(Exercise text)

Climate Change is Ruining Skiing. Aspen is Fighting Back

Much of the West has seen diminished snowpack since the 1950s, and climate scientists predict less snow in the future. Auden Schendler, who runs Aspen Skiing Company’s sustainability projects, wants to make sure the ski industry is part of the solution. | Illustration by Cord Lopez

Aspen Mountain may not receive the biggest snow totals in the West, but it’s nevertheless one of the heaviest-weight ski spots. On powder days, you can find those in the know — probably not the politicians, celebrities, and corporate executives who flew in on Gulfstream G150s — riding the FIS chairlift up to a region known as the Dumps. There, snow covers old mine debris, the environmental destruction having created steep slopes now covered in the mountain’s namesake trees that black-diamonders slalom through on their way to blindingly white fields of fluff. This area of Aspen Snowmass, a conglomerate resort that encompasses four mountains, gets some of the best snow during big winter storms. But when that snow comes, and how much drops, is changing. 

According to the Environmental Protection Agency, April snowpack measured at monitoring sites across Colorado has dropped by 20 to 60 percent since the 1950s. The state is, on average, two degrees balmier than it was 30 years ago, according to a 2014 report. In March 2017, the Audi FIS Alpine Skiing World Cup finals happened at Aspen Snowmass. It was 60 degrees Fahrenheit. Intrepid organizers poured heavy salt on the runs to keep them runnable.

(End Exercise text)

- _Problem statement_:
Answer from the text on climate change and skiing at Aspen:
1. Who runs Aspen Skiing Company's sustainability projects?
2. How many mountains does Aspen Snowmass encompass?
3. What was the temperature during the March 2017 World Cup finals at Aspen Snowmass?

(Data segment)

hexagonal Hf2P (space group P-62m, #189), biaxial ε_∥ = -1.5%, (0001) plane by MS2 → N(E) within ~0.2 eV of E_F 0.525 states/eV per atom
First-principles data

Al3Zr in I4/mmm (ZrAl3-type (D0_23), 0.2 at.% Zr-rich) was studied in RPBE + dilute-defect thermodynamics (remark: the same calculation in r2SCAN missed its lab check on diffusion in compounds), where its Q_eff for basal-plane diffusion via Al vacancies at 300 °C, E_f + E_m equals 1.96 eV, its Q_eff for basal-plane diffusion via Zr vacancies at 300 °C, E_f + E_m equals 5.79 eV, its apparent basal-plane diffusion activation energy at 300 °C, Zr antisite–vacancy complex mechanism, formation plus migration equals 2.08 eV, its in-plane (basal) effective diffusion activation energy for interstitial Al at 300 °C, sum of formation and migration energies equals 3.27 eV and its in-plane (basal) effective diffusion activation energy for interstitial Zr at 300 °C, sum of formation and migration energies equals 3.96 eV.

(End Data segment)

- _Reply to the exercise_:
1. Auden Schendler
2. Four
3. 60 degrees Fahrenheit